About this exercise -> Extract, without alteration, each line from the start of the listing to the line bearing "Computed values".

Record extracts ->

++++++

{"compound": "In3GaNAs3", "space_group": "P1", "system": "Pb substituting for Ga, 1 in 4", "method": "r2SCAN", "substitutional energy [eV]": 1.30}
{"compound": "GeSe4Sn3", "space_group": "Pm", "system": "Te incorporated on the Se sublattice (TeSe) (site 1 of 4), substituted fraction x = 1/16", "method": "PET-OMAD-S (machine-learned potential)", "remark": "doubtful: it includes the strain energy of another functional's geometry", "substitutional energy [eV]": 0.35}
{"compound": "I6Mg2V", "space_group": "P-1", "system": "S incorporated on the I sublattice (S_I) (next to 3 Mg), substituted fraction x = 1/24", "method": "LDA", "remark": "doubtful: it includes the strain energy of another functional's geometry", "substitutional energy [eV]": 0.57}
{"compound": "Ba2CoO6Ta", "space_group": "Fm-3m", "system": "Sn incorporated on the Ta sublattice (SnTa), substituted fraction x = 1/4", "method": "PBEsol", "substitutional energy [eV]": 6.17}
Computed values

With derived from r2SCAN, and from the RPA on the lowest face (on RPBE's orbitals, with r2SCAN's relaxation), we obtain for rhombohedral PrRbO2 [R-3m] a Griffith toughness by the RPA of 0.376 MPa √m. With DFT (r2SCAN), we obtain for orthorhombic RhNi2B [Pnma] a calculated band gap of 0.00 eV. Calculations on monoclinic Al3Ho2Si2 [C2/m] with DFT (r2SCAN) (remark: 4f moments left out) yield a magnetic moment of 0.00 μB per atom. Calculations on Sc7Cu2Te2 [Imm2] with r2SCAN+rVV10 yield a formation energy of -0.60 eV per atom. With r2SCAN+rVV10, we obtain for hexagonal In2SrAs2 [P6_3/mmc] a bulk modulus of 53 GPa. With DFT (r2SCAN), we obtain for the (110) facet of monoclinic Ag24Sb7AsS32 [Cm] a surface energy of 0.19 J/m². Calculations on half-Heusler RhTiSb [F-43m] with DFT (r2SCAN) yield a volume of 19.0 Å³ per atom. Calculations on monoclinic Sc8As4Se3 [C2/m] with DFT-PBEsol yield a shear modulus of 53 GPa and a Young's modulus of 130 GPa.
Simulation summary

[LAK on r2SCAN geometries] InGaZnO4 in a low-density amorphous state at 5.24 g/cm³, O atom (bonded to 1 In, 2 Ga and 1 Zn at 1.83 to 2.29 Å), pristine, quenched model 3 (remark: such values missed their lab check; a learned potential made the glass): ¹⁷O quadrupole coupling C_Q (eQV_zz/h) = -3.30 MHz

Simulation summary

Q: What does MACE-MPA-0 (machine-learned potential) give for BaRhCu₂ [R3̄m]?
A: The formation enthalpy is -0.10 eV atom⁻¹.

Task: estimate the PBEsol+D3(BJ) result for Li₂CuGaF₆ [C2/m].
Answer: formation enthalpy -2.38 eV atom⁻¹

Q: What does DFT (r2SCAN) give for ZrTiCu [P4/mmm]?
A: The formation enthalpy is -0.10 eV atom⁻¹.

Task: estimate the PET-OMAD-S (machine-learned potential) result for MgAl₂Se₄ [Fd3̄m].
Answer: formation enthalpy -0.95 eV atom⁻¹

Q: What does optB88-vdW give for ScGe₂SbSe₅ [Cm]?
A: The formation enthalpy is -0.66 eV atom⁻¹.

Q: What does AM05 give for PbZn₄SeTe₄ [R3m] (remark: doubtful: it includes the strain energy of another functional's geometry)?
A: The formation enthalpy is -0.36 eV atom⁻¹.

Experiment gives SnTe (Fm-3m) a formation enthalpy of -0.314 eV/atom (298 K).
Q: What does vdW-DF-C09 give for SnTe [Cmc21] (remark: doubtful: it includes the strain energy of another functional's geometry)?
A: The formation enthalpy is -0.30 eV atom⁻¹.

Q: What does rMS-RPBEl give for ZnPb₂Se₃ [P3̄m1] (remark: doubtful: it includes the strain energy of another functional's geometry)?
A: The formation enthalpy is -0.36 eV atom⁻¹.

Q: What does r²SCAN+D4 give for Cs2SrF4 [I4/mmm]?
A: The formation enthalpy is -3.46 eV atom⁻¹.

Q: What does DFT (LDA) give for InAl2P2Bi [Cm]?
A: The formation enthalpy is -0.25 eV atom⁻¹.

Task: estimate the DFT (LDA) result for HfMoSi2C4 [P3m1] (remark: doubtful: it includes the strain energy of another functional's geometry).
Answer: formation enthalpy 0.08 eV atom⁻¹

Q: What does HSE06+D3(BJ) give for BiIn₃Se₆ [Pm]?
A: The formation enthalpy is -0.57 eV atom⁻¹.

Task: estimate the MACE-MPA-0 (machine-learned potential) result for Ti₆Ru₂Zn₃Cd [I4mm].
Answer: formation enthalpy -0.30 eV atom⁻¹

Task: estimate the DFT (PBEsol) result for Cd₃Mg₂Te₅ [R3m].
Answer: formation enthalpy -0.56 eV atom⁻¹

Q: What does DFT (PBEsol) give for LaYPd₂Ga₂ [P3̄m1]?
A: The formation enthalpy is -0.85 eV atom⁻¹.

Q: What does DFT (PBEsol) give for chalcopyrite MgGeAs₂?
A: The formation enthalpy is -0.23 eV atom⁻¹.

Simulation summary

MS-PBEl predicts that MoRu2Si [P4/mmm] has a volume of 13.4 Å³/atom. GGA-PBEsol gives HfIn [#11] (in the NbIn lattice) an electron-phonon coupling constant λ of 0.581 and an electrons' mean free path at 300 K of 3.539 nm. r²SCAN+D3(BJ) predicts that Bi2S3 [R-3m] (remark: without LO-TO splitting) has a highest zone-center phonon frequency of 270 cm-1. HSE06+BSE predicts that K2NiF4-type Rb2MgF4 [#139] (+1% uniaxial deformation along [100]) has a binding energy of the lowest direct exciton of 1.552 eV, an energy of the lowest bright exciton of 7.034 eV and a refractive index at 589 nm with excitons of 1.502. r²SCAN predicts that AuLi2PSe4 [#121] has a formation energy of -0.58 eV/atom. AM05 predicts that Ti4CuAg [#123] (remark: doubtful: it includes the strain energy of another functional's geometry) has a formation energy of -0.09 eV/atom. r²SCAN predicts that Lu3ScTi2Co6 [#8] (remark: doubtful) has a volume of 15.7 Å³/atom. r²SCAN+rVV10 gives W2S3Te [#156] (+1% uniaxial deformation along [11-20]) an energy relative to the unstrained cell of 1.281 meV/atom and a uniaxial stress, positive in tension of 2.060 GPa.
crystal  system  functional  remark  result
am-InGaZnO4  O atom (neighbours Zn at 1.88 Å (which has 4 O), Zn at 1.89 Å (3 O), In at 2.18 Å (6 O); 2.64 Å from the defect) at interstitial H (charge -1; as H on metal; nearest metals Ga at 1.6 Å, Zn at 1.8 Å, Zn at 2.9 Å, Zn at 3.2 Å and Zn at 3.3 Å)  LAK ΔSCF on r²SCAN geometries  not checked against measurements; a learned potential made the glass; the structure isn't a minimum in HSE06; usually not the lowest form at this charge; without the cell's charged background, about 0.2 eV higher per unit of positive charge  O 1s core-level shift (CLS) from the mean O binding energy in the pristine film -0.84 eV
*CH2CHC + *O → *CHCHC + *OH on Ir(211)  -  r²SCAN+rVV10//rev-vdW-DF2  not checked against measurements  reaction energy at infinite separation of the adsorbed species -0.44 eV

Calculated properties

| Crystal | Symmetry | Case | Theory | Result |
|---|---|---|---|---|
| In<sub>3</sub>Ga<sub>2</sub>PAs<sub>4</sub> | Cm | (010) surface, 8.3 Å film | hybrid DFT (HSE06) | ionization potential 5.41 eV |
| Ba2Se3 | P-1 | (001) surface, 19.5 Å film | hybrid DFT (HSE06) | calculated smallest direct gap 2.567 eV |
| RbMgCrBr6 | - | (11-20) film, about 10 Å thick, with Cl for the outermost Br | DFT (PBEsol) | largest spin moment on one atom 2.863 μB |
| Y<sub>2</sub>FeAl<sub>4</sub>Ge<sub>2</sub> | I4/mmm | neutral germanium antisite on the aluminum site (Ge<sub>Al</sub>), 36-atom cell | DFT (r2SCAN) | mean outward shift of the defect site's first shell of neighbours 0.008 Å; largest shift of a host atom 0.062 Å |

Calculated properties

| Compound | Space group | System | Method | Valence band maximum below the vacuum level [eV] |
|---|---|---|---|---|
| calcium bismuth selenide (CaBi₂Se₄) | #166 | (0001) slab | DFT (r2SCAN) | 6.3 |
| HgAuSeF(101) surface | #11 | - | DFT (r2SCAN) | 6.3 |
| Cu₂ZnSiSe₂S₂(100) surface | #5 | - | DFT (r2SCAN) | 4.9 |
| iron chromium selenide (FeCr₂Se₄) | #12 | (001) slab | DFT (r2SCAN) | 5.2 |
| GeSiO₄(01-12) surface | #152 | - | DFT (r2SCAN) | 8.3 |
| potassium lithium indium fluoride (K₂LiInF₆) | #225 | (100) slab | DFT (r2SCAN) | 7.4 |
| Ba2BiInSe5 | Cmc21 | (010) surface | DFT (r2SCAN) | 5.5 |
| orthorhombic perovskite gadolinium orthogallate(121) surface | - | - | DFT (r2SCAN) | 6.5 |
| LaSeI | Pmmn | (001) surface | DFT (r2SCAN) | 6.7 |
| AcAs | Fm-3m | (100) surface | DFT (r2SCAN) | 3.7 |
| calcium tin iodide (CaSnI₄) | #12 | (100) slab | DFT (r2SCAN) | 6.1 |
| ZnGa2GeN4 | Pmn21 | (110) surface | DFT (r2SCAN) | 5.9 |
| lead hafnium sulfide (PbHfS₃) | #62 | (001) slab | r2SCAN+rVV10 | 5.8 |
| Sb₂AsSe₂(20-1) surface | #12 | - | r2SCAN+D4 | 4.4 |
| Ga2SiTe | P-4m2 | (112) surface | DFT (r2SCAN) | 5.1 |
| YSbO₄(100) surface | #14 | - | DFT (r2SCAN) | 5.8 |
compound & space group & theory & result \\
\hline
Ti$_{9}$W$_{4}$Co & P6$_{3}$/mmc & r²SCAN & nearest neighbours (Ti–Co) 2.40 Å; nearest neighbours (W–W) 2.62 Å; nearest neighbours (Ti–W) 2.68 Å \\
WO$_{2}$F & Pc & r²SCAN+U & nearest neighbours (W–O) 1.78 Å; nearest neighbours (W–F) 2.06 Å \\
IrCuIn2 & Amm2 & r²SCAN & nearest neighbours (Ir–Cu) 2.63 Å; nearest neighbours (Cu–In) 2.75 Å \\
Na$_{2}$MnSnS$_{4}$ & C2 & r²SCAN+rVV10 & nearest neighbours (Mn–S) 2.41 Å; nearest neighbours (Sn–S) 2.41 Å; nearest neighbours (Na–S) 2.73 Å \\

Simulation summary

* Sr8Ni4O15 in P-4m2: r²SCAN occupied O p-band center -2.23 eV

First-principles data

We ran HSE06 on Ag2AlGaS4 (P2221) (2 + 2 superlattice) (remark: doubtful: two programs disagree under PBEsol) and found that its average distance from Ga to its 4 nearest neighbors is 2.288 Å.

Calculated properties

Ni$_2$CoGaSe$_4$ (#1); r2SCAN, by a search for non-collinear orders; M$_{tot}$ (noncollinear): 0.00 μB per formula unit
TlMnRhSe$_3$ (#160); r2SCAN, by a search for non-collinear orders; M$_{tot}$ (noncollinear): 0.00 μB per formula unit
Na$_3$MnGaO$_3$F$_2$ (#156); r2SCAN+U, by a search for non-collinear orders; M$_{tot}$ (noncollinear): 0.00 μB per formula unit
BaLaFe$_3$O$_7$ (#35); r2SCAN+U, by a search for non-collinear orders; M$_{tot}$ (noncollinear): 0.00 μB per formula unit
CsFe(CO$_3$)$_2$ (#148); r2SCAN, by a search for non-collinear orders; M$_{tot}$ (noncollinear): 0.00 μB per formula unit
NiAs-type MnBi; r2SCAN, by a search for non-collinear orders; M$_{tot}$ (noncollinear): 3.95 μB per formula unit
Rb$_2$PdCr$_9$S$_{16}$ (#2); r2SCAN, by a search for non-collinear orders; M$_{tot}$ (noncollinear): 0.00 μB per formula unit
tetragonal Mn$_2$B; r2SCAN, by a search for non-collinear orders; M$_{tot}$ (noncollinear): 0.00 μB per formula unit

{"formula": "Pd4Au5Bi", "sg": "C2/m", "xc": "r²SCAN", "number of 6p electrons per bismuth atom in filled states": 3.0, "band center ε_6p − EF of occupied Bi states [eV]": -4.18}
Simulation summary

Formula, Space group, Case, Theory, Result
tetragonal AgAuLaY3, I4/mmm, -, MACE-MPA-0 (machine-learned potential), shear modulus (Hill average) 24.95 GPa; Young's modulus (Hill average) 63.71 GPa; highest zone-centre vibration of the computed cell 122.7 cm⁻¹; energy of mixing from LaY3Ag2 and LaY3Au2 in the P4/mmm structure 0.103 meV/atom; Poisson's ratio (Hill average) 0.277; longitudinal speed of sound in a polycrystal 3.363 km/s
orthorhombic Cu2IrRh4, Imm2, -, LDA, density of states within about 0.4 eV of the Fermi level 1.219 states/eV per atom
orthorhombic CoSi3Zr, Cmmm, "(100) surface, 3.8 Å thick", r²SCAN, surface energy 1.82 J/m2
rhombohedral GeTe3Ti, R-3, -, rVV10, density of states within about 0.2 eV of the Fermi level 0.666 states/eV per atom; largest spin moment on one atom 0.210 μB
hexagonal HfMn6Sn6, P6/mmm, "(10-11) surface, 4.1 Å thick", GGA-PBEsol, work function 4.51 eV
orthorhombic AgCu9, Pmmm, "(110) surface, 8.3 Å thick", GGA-PBEsol, surface energy 1.52 J/m2
M'-YTaO4, P2/c, "Pb substituting for Y, 1 in 4", PET-OMat-S (machine-learned potential), substitution energy 7.55 eV
trigonal C2HfTi3, P-3m1, -, GGA-PBEsol, density of states within about 0.4 eV of the Fermi level 0.829 states/eV per atom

Simulation summary

monoclinic ordered CdSiAs$_{1.5}$P$_{0.5}$ (C2, #5) by DFT-r2SCAN => crystal density 4.80 g cm⁻³, ΔE vs. competing phases 3 meV/atom, cohesion energy 3.15 eV atom⁻¹
InAlS3 (P61) by r²SCAN+rVV10 => crystal density 3.41 g cm⁻³, ΔE vs. competing phases 4 meV/atom, cohesion energy 4.13 eV atom⁻¹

Calculated properties

| Formula | Space group | System | Theory | Remark | Total magnetic moment per atom [μB/atom] | lab value |
|---|---|---|---|---|---|---|
| MnFePtNi | Cmmm, no. 65 | pressurized to 4.5 GPa | WC | - | 0.93 | - |
| Na2CrO2 | Immm, no. 71 | - | optB88-vdW | - | 0.66 | - |
| Ta4MoWCo2 | P4/mmm, no. 123 | +2.25% biaxial (110) strain at constant perpendicular cell length | DFT (PBE) | - | 0.26 | - |
| TiCrS2 | P-3m1 | - | DFT (PBE) | doubtful | 0.91 | - |
| MnZnSe2 | P3m1 | - | DFT (PBEsol) | - | 1.25 | - |
| CsCo2NbO6 | Pmn21, no. 31 | - | DFT (r2SCAN) | - | 0.00 | - |
| K3CrF7 | P4/mbm, no. 127 | collinear AFM, moments changing sign from one (100) plane to the next | DFT (PBE) | - | 0.00 | - |
| Nb3V2N5 | I4/mmm, no. 139 | -1% equibiaxial strain in (001) | DFT (PBEsol) | - | 0.16 | - |
| Cr2SeTe | Amm2, no. 38 | -2.25% equibiaxial strain in (100) | DFT (LDA) | - | 0.00 | - |
| Mn4O5 | Cmcm | - | DFT (r2SCAN) | not the ground state | 2.00 | - |
| Cr3Fe3Bi2 | P-6m2 | - | DFT (PBE) | - | 0.91 | - |
| VSbS3 | P3m1, no. 156 | - | DFT (LDA) | - | 0.40 | - |
| TaV2MoO6 | R3, no. 146 | +1% axial strain in the [0001] direction | DFT (PBEsol) | - | 0.31 | - |
| Pr2NiTiO6 | Fm-3m, no. 225 | pressurized to 8 GPa | DFT (r2SCAN) | - | 0.60 | - |
| Heusler Co2MnSi | Fm-3m, no. 225 | - | DFT (PBE) | - | 1.25 | saturation moment per atom 1.25 μB (Heusler L2_1, low temperature magnetometry) |
| YMn6Sn6 | P6/mmm | on the lattice of ZrMn6Sn6 | optB88-vdW | - | 0.94 | - |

++++++

Output of the exercise ->
{"compound": "In3GaNAs3", "space_group": "P1", "system": "Pb substituting for Ga, 1 in 4", "method": "r2SCAN", "substitutional energy [eV]": 1.30}
{"compound": "GeSe4Sn3", "space_group": "Pm", "system": "Te incorporated on the Se sublattice (TeSe) (site 1 of 4), substituted fraction x = 1/16", "method": "PET-OMAD-S (machine-learned potential)", "remark": "doubtful: it includes the strain energy of another functional's geometry", "substitutional energy [eV]": 0.35}
{"compound": "I6Mg2V", "space_group": "P-1", "system": "S incorporated on the I sublattice (S_I) (next to 3 Mg), substituted fraction x = 1/24", "method": "LDA", "remark": "doubtful: it includes the strain energy of another functional's geometry", "substitutional energy [eV]": 0.57}
{"compound": "Ba2CoO6Ta", "space_group": "Fm-3m", "system": "Sn incorporated on the Ta sublattice (SnTa), substituted fraction x = 1/4", "method": "PBEsol", "substitutional energy [eV]": 6.17}
Computed values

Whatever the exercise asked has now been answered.